The original problem behind Tagixo comes from my own client work.
Many times I found myself building both a website and a custom management system for the same client. For speed, I often used WordPress with Divi for the website, while the actual business logic, workflows, data models, permissions and internal tools were built with Laravel.
The problem usually appeared when the website needed to display or interact with data from the Laravel backend. At that point, the frontend could no longer be managed visually and I had to build everything by hand. That is obviously fine in many cases, but it also meant duplicating effort and spending much more time on parts that, in my opinion, could have been managed in a more flexible way.
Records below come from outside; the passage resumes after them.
Surrogate-model predictions.

With ML-r2SCAN with HSE06 band edges, we obtain for a N-site vacancy in ordered Ga0.75Al0.25N (Cm) (remark: further charges may be stable) a (-/0) acceptor level above the valence band of 3.48 eV.
With ML-r2SCAN with HSE06 band edges, we obtain for Te-site O in W2As3TeSe3 (P312) (remark: further charges may be stable) a (-/0) acceptor level above the valence band of 0.98 eV.
Calculations on O-site N in BaNi3C4O12 (R32) with ML-r2SCAN with HSE06 band edges (remark: further charges may be stable) yield a (-/0) acceptor level above the valence band of 2.42 eV.
With ML-HSE06, we obtain for Se on B's site in SrB2Se4 (P21/c) (remark: further charges may be stable) a (-/0) acceptor level above the valence band of 1.07 eV.
With ML-r2SCAN with HSE06 band edges, we obtain for B-site Si in tetragonal NaBH4 (P42/nmc) (remark: further charges may be stable) a (-/0) acceptor level above the valence band of 5.45 eV.
With ML-HSE06, we obtain for Y-site Si in CuYSe2 (C2/m) (remark: further charges may be stable) a (-/0) acceptor level above the valence band of 1.16 eV.
Calculations on a N-site vacancy in Mg3SrSiN4 (I41/a) with ML-HSE06 (remark: further charges may be stable) yield a (-/0) acceptor level above the valence band of 3.61 eV.
With ML-HSE06, we obtain for N on S's site in Sm3GaS6 (Cmc21) (remark: further charges may be stable; 4f levels left out) a (-/0) acceptor level above the valence band of 0.62 eV.
Calculations on Ni on Ag's site in Cs2AgSb (Cmcm) with ML-r2SCAN+rVV10 with HSE06 band edges (remark: further charges may be stable) yield a (-/0) acceptor level above the valence band of 1.50 eV.
With ML-HSE06, we obtain for Se-site N in Zn2HgSe3 (Cc) (remark: further charges may be stable) a (-/0) acceptor level above the valence band of 0.02 eV.
Calculations on S vacancy in In6Sn8S19 (P1) with ML-r2SCAN with HSE06 band edges (remark: further charges may be stable) yield a (-/0) acceptor level above the valence band of 0.89 eV.
With ML-DD-RSH-CAM, we obtain for Be-site Li in BeSiN2 (Pna21) (remark: further charges may be stable) a (-/0) acceptor level above the valence band of 1.47 eV.
With ML-HSE06, we obtain for Se-site Br in epsilon-GaSe (remark: further charges may be stable) a (-/0) acceptor level above the valence band of 1.37 eV.
Calculations on Al-site Mg in Al4Ba3O9 (P-1) with ML-HSE06 (remark: further charges may be stable) yield a (-/0) acceptor level above the valence band of 0.94 eV.
With ML-r2SCAN with HSE06 band edges, we obtain for Mg-site Cr in Al2MgS4 (Pnma) (remark: further charges may be stable) a (-/0) acceptor level above the valence band of 3.32 eV.
Calculations on V on Mg's site in Mg2PN3 (Cmc21) with ML-r2SCAN with HSE06 band edges (remark: further charges may be stable) yield a (-/0) acceptor level above the valence band of 4.22 eV.
With ML-HSE06, we obtain for Ti-site Al in TiGe3O8 (Immm) (remark: further charges may be stable) a (-/0) acceptor level above the valence band of 0.38 eV.
Calculations on Te-site N in GaCuTeSe (Cc) with ML-r2SCAN+rVV10 with HSE06 band edges (remark: further charges may be stable) yield a (-/0) acceptor level above the valence band of 0.02 eV.
Calculations on P-site C in FeP4 (P21/c) with ML-r2SCAN with HSE06 band edges (remark: further charges may be stable) yield a (-/0) acceptor level above the valence band of 0.80 eV.
With ML-HSE06, we obtain for an O-site vacancy in Np2Na8O9 (P-1) (remark: further charges may be stable) a (-/0) acceptor level above the valence band of 2.99 eV.
With ML-HSE06, we obtain for Ca-site Y in SnCa6O8 (Fm-3m) (remark: further charges may be stable) a (-/0) acceptor level above the valence band of 4.68 eV.
With ML-DD-RSH-CAM, we obtain for a Te-site vacancy in ordered MnTe0.5S0.5 (P3m1) (remark: further charges may be stable) a (-/0) acceptor level above the valence band of 1.88 eV.
Calculations on Dy on Ag's site in BaSrAg2Te2F2 (P4mm) with ML-HSE06 (remark: further charges may be stable; 4f levels left out) yield a (-/0) acceptor level above the valence band of 2.26 eV.
With ML-r2SCAN with HSE06 band edges, we obtain for interstitial F in InF3 (R-3c) (remark: further charges may be stable) a (-/0) acceptor level above the valence band of 2.61 eV.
| Crystal | Symmetry | Case | Method | Remark | Result |
|---|---|---|---|---|---|
| tetragonal Ag$_{12}$Al$_2$S$_{14}$Si$_3$ | I$\bar{4}$2m | - | ML-hybrid DFT (HSE06) | - | high-frequency dielectric constant ε$_∞$ 5.96 |
| tetragonal Hf$_5$MnRu$_4$ | P4/mmm | - | ML-DFT (r2SCAN) | - | bulk resistivity at room temperature 8.8 μΩ·cm |
| cubic Be$_{17}$Hg$_{17}$Mn$_4$ | Pm$\bar{3}$m | (100) surface plane | an ML model of the study of adsorption in HSE06 (starting from r2SCAN's structures) | - | adsorption energy E$_{ads}$ of CH$_3$ calculated with the HSE06 hybrid functional 0.53 eV |
| La5MgFe6 | Immm | - | ML-DFT (r2SCAN) | - | predicted band-gap energy 0.00 eV |
| monoclinic Al$_2$Li$_2$SSe$_3$ | C2 | - | ML-r2SCAN+rVV10 | without LO-TO splitting | top zone-centre optical mode 441 1/cm |
| Ni(111)/B-type pentoxide-type Nb$_2$O$_5$(111) interface | - | - | ML-r2SCAN+rVV10 with HSE06 band edges | - | Schottky barrier height for electrons 0.59 eV |
| tetragonal BeHg$_4$Te$_5$ | I$\bar{4}$m2 | - | ML-hybrid DFT (HSE06) | - | formation energy -0.27 eV per atom |
| tetragonal Ga$_4$GeMg$_5$ | P4/mmm | - | ML-DFT (r2SCAN) | - | rigidity modulus 19.2 GPa |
| Formula | Method | Remark | Result |
|---|---|---|---|
| a-Ni₄₂Se₅₈ (at.%, ρ = 2.270 g/cm³) | ML-r2SCAN+rVV10 | a learned potential made the glass | formation energy relative to the pure elements -0.2 eV/atom |
| P6/mmm Li3N(10-10) on F-43m ZnSe(110), fit 2 | ML-r2SCAN+rVV10 with HSE06 band edges | - | valence band offset ΔE_v (positive if lower in ZnSe) 1.2 eV |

Output of a DFT surrogate for materials that may not exist (not first-principles results):

[ML-DFT (r2SCAN)] Mg0.33Ta0.31Si0.22Y0.14O1.755 glass (remark: a learned potential made the glass): energy of formation (E_form) = -3.08 eV atom⁻¹
[ML-DFT (r2SCAN)] Ga0.59La0.41O1.5 glass (remark: a learned potential made the glass): energy of formation (E_form) = -2.82 eV atom⁻¹
[ML-DFT (r2SCAN)] amorphous Mg64Si36 oxynitride with 12% N (remark: a learned potential made the glass): energy of formation (E_form) = -2.67 eV atom⁻¹
[ML-DFT (r2SCAN)] GeTaOxNy glass (Ge:Ta = 78:22, O:N = 63:37) (remark: a learned potential made the glass): energy of formation (E_form) = -1.65 eV atom⁻¹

Crystal & Space group & System & Theory & Remark & Defect formation energy E^f for a mid-gap Fermi level [eV] \\
\hline
Mg₂HgSe₃ & Cc, No. 9 & Sn-on-Mg substitution, at the allowed chemical potentials that minimize its formation energy & ML-r2SCAN+rVV10 with HSE06 band edges & further charges may be stable & 0.5 \\
AgInGeTe₄ & I-4, No. 82 & Dy-on-Ag substitution, at the allowed chemical potentials that minimize its formation energy & ML-r2SCAN+rVV10 with HSE06 band edges & further charges may be stable & 2.4 \\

AuTlF₄ [No. 144] by ML-r2SCAN meta-GGA → theoretical minimum κL 0.46 W/m-K
Ca4GeAuN2 [P-6m2] by ML-r2SCAN meta-GGA → ρ × λ (worst axis) 342 ×10⁻¹⁶ Ω m²
MgAu₂(MoO₄)₄ [No. 43] by ML-HSE06 hybrid DFT → optical index n 1.9
Na3InSe3 [P2/m] by ML-r2SCAN+rVV10 shifted to the HSE06 gap → photon energy hν at the 1 per micron onset of direct absorption 2.7 eV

Neural-network predictions for possibly hypothetical materials (not simulated directly).

Ba2AgCuS2F2 [P-4m2] | ML-r2SCAN with spin–orbit coupling | conduction-band spin splitting 0.0 meV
## selenium in nickel at 400 K
ML-r2SCAN meta-GGA results
grain boundary segregation free energy: -0.95 eV

## lithium in aluminum at 550 K
ML-r2SCAN meta-GGA results
grain boundary segregation free energy: -0.22 eV

## niobium in gold at 450 K
ML-r2SCAN meta-GGA results
grain boundary segregation free energy: -0.21 eV

## Hg in Pd at 650 K
ML-r2SCAN meta-GGA results
grain boundary segregation free energy: -0.23 eV

## potassium in silver at 650 K
ML-r2SCAN meta-GGA results
grain boundary segregation free energy: -0.81 eV

## tellurium in titanium at 600 K
ML-r2SCAN meta-GGA results
grain boundary segregation free energy: -0.45 eV

## arsenic in nickel at 500 K
ML-r2SCAN meta-GGA results
grain boundary segregation free energy: -0.65 eV

## La impurity in HCP Co at T = 450 K
ML-r2SCAN meta-GGA results
grain boundary segregation free energy: -1.81 eV

## calcium in nickel at 450 K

So the original idea behind Tagixo was not to replace Laravel, Filament, or custom development. It was to make a Laravel application capable of behaving more like a CMS when needed, with a visual builder integrated directly into the Laravel ecosystem.
The main audience is still developers. I am not trying to build a “no-code platform” where the developer disappears. My goal is to give Laravel developers a tool that can be used as a starting point, or as a flexible layer for the parts of an application that need to be editable, configurable, or reusable.
For example, Filament is great for building the admin panel and internal tools. Tagixo is more focused on the frontend side: pages, sections, content, forms, emails, PDFs and other parts that often need to be customized or maintained over time. There is also an official Filament plugin that makes Tagixo ready to use inside a Filament project. Forms can also be used inside Filament when a more dynamic form-building experience is needed.
So I see Tagixo less as “build your whole app visually” and more as “give your Laravel app a visual CMS-like layer where it makes sense”.
About trust, vendor lock-in and closed source: I completely understand the concern. As a developer, I would have the same doubts before adding a dependency like this to a real project.
The first thing I can say is that I am the first user of Tagixo. I built it because I needed it in my own work, and I intend to keep using it myself. If one day I were no longer able to maintain it, my intention would be to open-source it out of respect for the people who trusted the project.
Regarding breaking changes, I tried to design the system in a way that avoids real breaking changes as much as possible. Most classes are extendable, and many parts of the system are configurable. If a breaking change ever becomes necessary, I would provide a clear migration path and, where possible, migration scripts to help users move forward safely.
That said, I agree that I need to make this clearer in the documentation. Trust cannot be based only on what I say in a forum post. It needs to come from documentation, examples, stability, transparency, and real use cases.
About the server crash: you are right to point that out. It was bad timing and it was my fault. I was deploying some hotfixes for a mobile viewport issue on the website, and unfortunately some bugs only appeared in production. I had to restart the server while working on it.
That is not the kind of experience I want people to have when discovering the product, especially for a tool that should inspire confidence. I take that seriously.
Your point about Tagixo looking like a collection of features is probably the most important one for me. I think the product makes sense, but I clearly need to communicate the original problem better.
The problem is not “Laravel needs a visual builder for everything”.
The problem is that many Laravel applications eventually need editable pages, dynamic forms, reusable content, emails, PDFs, or client-managed frontend sections — and developers often have to rebuild those pieces from scratch every time.
That is the space where I am trying to position Tagixo.
Thanks again for the detailed feedback. It gives me a lot to improve, especially around positioning, documentation, trust, and explaining the actual use cases more clearly.